> **YOUR ASSIGNMENT**:
In the data that follows, find the line with "We ran r2SCAN+rVV10"; transcribe it, every later line up to the one with "When a freestanding", and that line as well, exactly and with no others.

══ DATA EXCERPTS ══

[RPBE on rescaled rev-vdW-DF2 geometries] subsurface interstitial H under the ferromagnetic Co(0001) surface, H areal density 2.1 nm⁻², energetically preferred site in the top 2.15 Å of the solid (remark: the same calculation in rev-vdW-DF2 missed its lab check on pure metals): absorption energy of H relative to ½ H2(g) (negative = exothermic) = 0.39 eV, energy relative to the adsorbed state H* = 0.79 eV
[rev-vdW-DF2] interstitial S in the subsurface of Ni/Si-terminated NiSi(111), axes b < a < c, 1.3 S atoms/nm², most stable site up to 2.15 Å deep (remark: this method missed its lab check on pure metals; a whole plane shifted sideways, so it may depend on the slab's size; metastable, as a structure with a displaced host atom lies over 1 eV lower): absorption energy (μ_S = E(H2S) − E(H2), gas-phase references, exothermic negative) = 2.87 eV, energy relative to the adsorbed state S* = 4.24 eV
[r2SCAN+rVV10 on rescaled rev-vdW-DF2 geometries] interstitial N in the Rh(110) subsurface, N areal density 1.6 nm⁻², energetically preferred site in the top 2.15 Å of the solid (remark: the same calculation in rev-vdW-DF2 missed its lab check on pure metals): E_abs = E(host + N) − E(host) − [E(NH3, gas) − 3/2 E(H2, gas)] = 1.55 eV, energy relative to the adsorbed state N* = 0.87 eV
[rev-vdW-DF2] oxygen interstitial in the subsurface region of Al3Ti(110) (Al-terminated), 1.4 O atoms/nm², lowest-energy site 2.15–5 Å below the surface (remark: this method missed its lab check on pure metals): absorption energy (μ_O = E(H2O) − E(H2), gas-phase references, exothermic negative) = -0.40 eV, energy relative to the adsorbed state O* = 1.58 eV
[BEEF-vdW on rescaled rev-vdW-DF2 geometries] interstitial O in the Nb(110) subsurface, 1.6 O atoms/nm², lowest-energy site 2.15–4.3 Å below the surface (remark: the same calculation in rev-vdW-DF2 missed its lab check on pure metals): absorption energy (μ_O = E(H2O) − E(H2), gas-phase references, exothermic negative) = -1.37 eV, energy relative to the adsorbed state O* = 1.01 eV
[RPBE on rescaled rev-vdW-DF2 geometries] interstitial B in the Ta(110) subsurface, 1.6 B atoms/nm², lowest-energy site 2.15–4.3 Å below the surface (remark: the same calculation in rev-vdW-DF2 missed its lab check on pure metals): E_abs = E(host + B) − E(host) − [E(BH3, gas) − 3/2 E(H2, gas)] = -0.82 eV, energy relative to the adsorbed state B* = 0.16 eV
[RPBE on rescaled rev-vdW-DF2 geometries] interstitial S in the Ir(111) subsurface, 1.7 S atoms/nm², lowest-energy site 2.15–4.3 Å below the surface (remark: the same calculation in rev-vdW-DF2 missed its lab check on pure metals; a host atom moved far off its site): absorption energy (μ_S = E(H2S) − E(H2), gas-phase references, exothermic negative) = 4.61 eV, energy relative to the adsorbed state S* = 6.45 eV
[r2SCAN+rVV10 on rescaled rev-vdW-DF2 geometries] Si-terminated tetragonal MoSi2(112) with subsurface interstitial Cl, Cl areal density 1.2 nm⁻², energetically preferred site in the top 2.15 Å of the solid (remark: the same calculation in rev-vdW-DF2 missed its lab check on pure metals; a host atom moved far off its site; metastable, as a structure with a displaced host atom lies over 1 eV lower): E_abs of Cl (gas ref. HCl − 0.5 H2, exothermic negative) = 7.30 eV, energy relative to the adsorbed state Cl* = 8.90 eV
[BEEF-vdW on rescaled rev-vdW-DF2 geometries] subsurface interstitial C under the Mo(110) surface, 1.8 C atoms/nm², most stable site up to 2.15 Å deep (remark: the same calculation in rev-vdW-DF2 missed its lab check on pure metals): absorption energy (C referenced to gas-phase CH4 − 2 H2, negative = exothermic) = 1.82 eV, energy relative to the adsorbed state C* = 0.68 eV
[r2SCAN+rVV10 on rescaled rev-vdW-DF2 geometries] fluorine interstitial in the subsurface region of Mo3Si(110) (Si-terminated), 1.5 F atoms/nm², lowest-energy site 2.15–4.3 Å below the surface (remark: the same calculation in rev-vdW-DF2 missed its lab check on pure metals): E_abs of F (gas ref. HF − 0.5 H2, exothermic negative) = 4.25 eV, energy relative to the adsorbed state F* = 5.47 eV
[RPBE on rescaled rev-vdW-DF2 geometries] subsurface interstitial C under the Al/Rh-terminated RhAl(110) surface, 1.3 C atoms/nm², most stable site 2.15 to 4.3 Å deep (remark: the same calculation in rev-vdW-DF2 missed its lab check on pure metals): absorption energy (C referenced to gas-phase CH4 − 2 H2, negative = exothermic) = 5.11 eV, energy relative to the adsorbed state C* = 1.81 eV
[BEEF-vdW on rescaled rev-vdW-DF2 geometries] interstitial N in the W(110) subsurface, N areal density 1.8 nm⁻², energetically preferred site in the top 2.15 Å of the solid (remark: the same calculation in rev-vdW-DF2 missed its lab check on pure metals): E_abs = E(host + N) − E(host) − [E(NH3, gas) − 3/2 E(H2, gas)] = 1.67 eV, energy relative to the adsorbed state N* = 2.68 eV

═══
══ DATA EXCERPTS ══

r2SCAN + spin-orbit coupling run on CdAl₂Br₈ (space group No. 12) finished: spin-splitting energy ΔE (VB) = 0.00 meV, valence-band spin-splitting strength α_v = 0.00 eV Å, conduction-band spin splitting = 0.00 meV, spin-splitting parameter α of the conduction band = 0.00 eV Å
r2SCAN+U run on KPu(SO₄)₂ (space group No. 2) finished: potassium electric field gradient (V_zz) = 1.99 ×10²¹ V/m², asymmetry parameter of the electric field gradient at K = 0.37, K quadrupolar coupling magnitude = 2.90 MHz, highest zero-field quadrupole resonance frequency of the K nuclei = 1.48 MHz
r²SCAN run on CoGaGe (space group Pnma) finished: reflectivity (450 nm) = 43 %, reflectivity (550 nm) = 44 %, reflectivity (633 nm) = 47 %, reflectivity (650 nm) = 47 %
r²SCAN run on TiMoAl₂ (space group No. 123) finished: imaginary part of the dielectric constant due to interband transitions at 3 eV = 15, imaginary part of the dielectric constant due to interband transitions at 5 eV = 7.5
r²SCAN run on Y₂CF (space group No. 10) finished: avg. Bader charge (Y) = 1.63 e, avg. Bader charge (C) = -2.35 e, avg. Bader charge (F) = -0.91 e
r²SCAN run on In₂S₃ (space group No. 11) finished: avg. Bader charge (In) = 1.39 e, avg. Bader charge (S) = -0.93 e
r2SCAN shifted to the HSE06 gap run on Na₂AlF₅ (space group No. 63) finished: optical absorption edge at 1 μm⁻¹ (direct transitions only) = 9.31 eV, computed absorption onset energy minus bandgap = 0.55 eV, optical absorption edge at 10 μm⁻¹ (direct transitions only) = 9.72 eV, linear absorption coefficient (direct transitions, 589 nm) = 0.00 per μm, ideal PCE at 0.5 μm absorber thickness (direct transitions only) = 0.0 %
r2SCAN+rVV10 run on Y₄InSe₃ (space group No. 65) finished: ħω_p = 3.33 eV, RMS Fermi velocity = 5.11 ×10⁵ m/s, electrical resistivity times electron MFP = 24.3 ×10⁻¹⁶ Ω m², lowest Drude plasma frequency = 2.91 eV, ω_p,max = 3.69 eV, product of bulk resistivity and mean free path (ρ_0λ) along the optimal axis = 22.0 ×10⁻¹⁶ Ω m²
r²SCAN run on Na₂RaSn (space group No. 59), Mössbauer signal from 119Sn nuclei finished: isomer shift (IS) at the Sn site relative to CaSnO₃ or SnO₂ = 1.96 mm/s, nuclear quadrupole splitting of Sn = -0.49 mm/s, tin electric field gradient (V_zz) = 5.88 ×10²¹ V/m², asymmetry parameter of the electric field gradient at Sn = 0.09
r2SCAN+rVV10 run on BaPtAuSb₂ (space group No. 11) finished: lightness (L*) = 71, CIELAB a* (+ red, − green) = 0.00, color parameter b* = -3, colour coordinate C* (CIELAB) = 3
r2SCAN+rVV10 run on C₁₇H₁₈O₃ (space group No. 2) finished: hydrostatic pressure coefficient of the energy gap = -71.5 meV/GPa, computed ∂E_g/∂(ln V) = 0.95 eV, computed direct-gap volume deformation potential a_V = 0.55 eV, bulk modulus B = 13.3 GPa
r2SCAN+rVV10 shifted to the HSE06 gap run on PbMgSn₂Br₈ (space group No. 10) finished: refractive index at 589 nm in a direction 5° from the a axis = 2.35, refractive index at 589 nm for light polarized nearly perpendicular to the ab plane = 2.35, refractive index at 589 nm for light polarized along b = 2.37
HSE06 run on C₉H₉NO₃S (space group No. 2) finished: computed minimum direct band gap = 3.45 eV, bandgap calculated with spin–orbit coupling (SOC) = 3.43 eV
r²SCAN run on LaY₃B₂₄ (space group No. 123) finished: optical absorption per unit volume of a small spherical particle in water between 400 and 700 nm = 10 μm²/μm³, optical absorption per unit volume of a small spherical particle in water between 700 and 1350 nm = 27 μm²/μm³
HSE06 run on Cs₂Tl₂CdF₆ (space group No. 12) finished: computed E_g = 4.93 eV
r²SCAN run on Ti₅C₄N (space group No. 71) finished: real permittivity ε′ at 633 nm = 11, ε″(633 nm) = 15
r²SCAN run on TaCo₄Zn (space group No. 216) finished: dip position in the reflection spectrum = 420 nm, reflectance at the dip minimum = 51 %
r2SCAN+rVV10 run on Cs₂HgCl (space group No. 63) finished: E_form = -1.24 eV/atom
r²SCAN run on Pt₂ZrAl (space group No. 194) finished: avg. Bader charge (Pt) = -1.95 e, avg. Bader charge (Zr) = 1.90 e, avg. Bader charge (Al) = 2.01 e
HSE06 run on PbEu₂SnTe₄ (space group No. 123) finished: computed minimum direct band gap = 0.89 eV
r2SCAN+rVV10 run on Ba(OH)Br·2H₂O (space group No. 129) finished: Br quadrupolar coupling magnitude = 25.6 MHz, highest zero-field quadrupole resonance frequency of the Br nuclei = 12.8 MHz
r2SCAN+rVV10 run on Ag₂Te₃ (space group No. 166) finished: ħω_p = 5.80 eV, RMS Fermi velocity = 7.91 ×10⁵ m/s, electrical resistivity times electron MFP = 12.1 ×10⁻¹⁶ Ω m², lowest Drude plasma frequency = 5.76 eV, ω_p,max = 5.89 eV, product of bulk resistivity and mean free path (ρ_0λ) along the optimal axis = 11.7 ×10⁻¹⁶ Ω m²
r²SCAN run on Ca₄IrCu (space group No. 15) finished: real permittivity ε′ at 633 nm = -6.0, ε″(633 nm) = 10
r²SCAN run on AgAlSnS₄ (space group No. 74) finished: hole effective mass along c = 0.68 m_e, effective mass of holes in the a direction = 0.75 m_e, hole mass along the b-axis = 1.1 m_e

═══
══ DATA EXCERPTS ══

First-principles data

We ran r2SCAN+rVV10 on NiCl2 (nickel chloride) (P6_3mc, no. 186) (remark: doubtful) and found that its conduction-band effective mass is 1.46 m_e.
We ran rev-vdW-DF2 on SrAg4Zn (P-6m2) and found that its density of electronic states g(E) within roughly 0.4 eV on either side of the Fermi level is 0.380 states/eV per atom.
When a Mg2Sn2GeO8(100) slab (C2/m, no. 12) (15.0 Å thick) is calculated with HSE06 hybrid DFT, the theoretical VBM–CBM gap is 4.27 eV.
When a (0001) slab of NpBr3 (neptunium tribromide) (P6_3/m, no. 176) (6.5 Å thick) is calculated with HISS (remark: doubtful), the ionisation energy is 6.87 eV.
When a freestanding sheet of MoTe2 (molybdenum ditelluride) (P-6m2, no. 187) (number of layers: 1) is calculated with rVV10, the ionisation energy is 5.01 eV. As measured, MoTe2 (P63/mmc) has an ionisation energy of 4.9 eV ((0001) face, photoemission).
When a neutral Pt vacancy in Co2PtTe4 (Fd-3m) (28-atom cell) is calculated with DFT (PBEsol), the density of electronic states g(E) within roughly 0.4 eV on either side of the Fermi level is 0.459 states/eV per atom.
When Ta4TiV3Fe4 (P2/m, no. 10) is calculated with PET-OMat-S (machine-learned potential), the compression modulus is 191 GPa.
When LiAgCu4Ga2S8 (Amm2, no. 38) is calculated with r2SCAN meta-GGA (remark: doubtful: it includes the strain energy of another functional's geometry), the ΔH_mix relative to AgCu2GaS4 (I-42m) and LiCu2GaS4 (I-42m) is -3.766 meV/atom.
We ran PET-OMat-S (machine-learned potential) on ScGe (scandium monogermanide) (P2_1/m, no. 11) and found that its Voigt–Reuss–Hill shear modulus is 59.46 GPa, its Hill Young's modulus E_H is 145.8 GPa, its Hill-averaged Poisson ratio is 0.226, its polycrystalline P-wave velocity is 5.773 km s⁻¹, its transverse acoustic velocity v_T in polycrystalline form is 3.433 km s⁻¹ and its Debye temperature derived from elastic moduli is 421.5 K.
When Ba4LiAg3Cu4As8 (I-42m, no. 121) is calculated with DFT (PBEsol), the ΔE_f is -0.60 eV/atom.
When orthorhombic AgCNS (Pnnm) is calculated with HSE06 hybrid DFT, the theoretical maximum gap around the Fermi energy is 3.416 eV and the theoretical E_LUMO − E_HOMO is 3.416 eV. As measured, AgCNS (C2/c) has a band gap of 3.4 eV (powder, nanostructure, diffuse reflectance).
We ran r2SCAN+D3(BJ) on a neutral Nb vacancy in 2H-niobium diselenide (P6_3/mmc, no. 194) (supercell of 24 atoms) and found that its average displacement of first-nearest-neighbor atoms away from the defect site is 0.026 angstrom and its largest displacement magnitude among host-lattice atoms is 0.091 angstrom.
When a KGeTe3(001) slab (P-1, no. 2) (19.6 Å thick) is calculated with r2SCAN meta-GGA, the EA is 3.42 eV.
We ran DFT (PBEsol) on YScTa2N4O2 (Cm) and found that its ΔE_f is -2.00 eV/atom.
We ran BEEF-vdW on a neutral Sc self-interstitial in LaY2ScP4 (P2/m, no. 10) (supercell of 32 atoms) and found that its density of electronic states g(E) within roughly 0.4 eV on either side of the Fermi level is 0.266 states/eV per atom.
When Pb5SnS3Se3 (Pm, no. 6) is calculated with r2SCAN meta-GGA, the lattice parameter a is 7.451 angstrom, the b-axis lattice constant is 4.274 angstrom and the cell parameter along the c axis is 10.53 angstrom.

═══

> **RESPONSE TO THE EXERCISE**:
We ran r2SCAN+rVV10 on NiCl2 (nickel chloride) (P6_3mc, no. 186) (remark: doubtful) and found that its conduction-band effective mass is 1.46 m_e.
We ran rev-vdW-DF2 on SrAg4Zn (P-6m2) and found that its density of electronic states g(E) within roughly 0.4 eV on either side of the Fermi level is 0.380 states/eV per atom.
When a Mg2Sn2GeO8(100) slab (C2/m, no. 12) (15.0 Å thick) is calculated with HSE06 hybrid DFT, the theoretical VBM–CBM gap is 4.27 eV.
When a (0001) slab of NpBr3 (neptunium tribromide) (P6_3/m, no. 176) (6.5 Å thick) is calculated with HISS (remark: doubtful), the ionisation energy is 6.87 eV.
When a freestanding sheet of MoTe2 (molybdenum ditelluride) (P-6m2, no. 187) (number of layers: 1) is calculated with rVV10, the ionisation energy is 5.01 eV. As measured, MoTe2 (P63/mmc) has an ionisation energy of 4.9 eV ((0001) face, photoemission).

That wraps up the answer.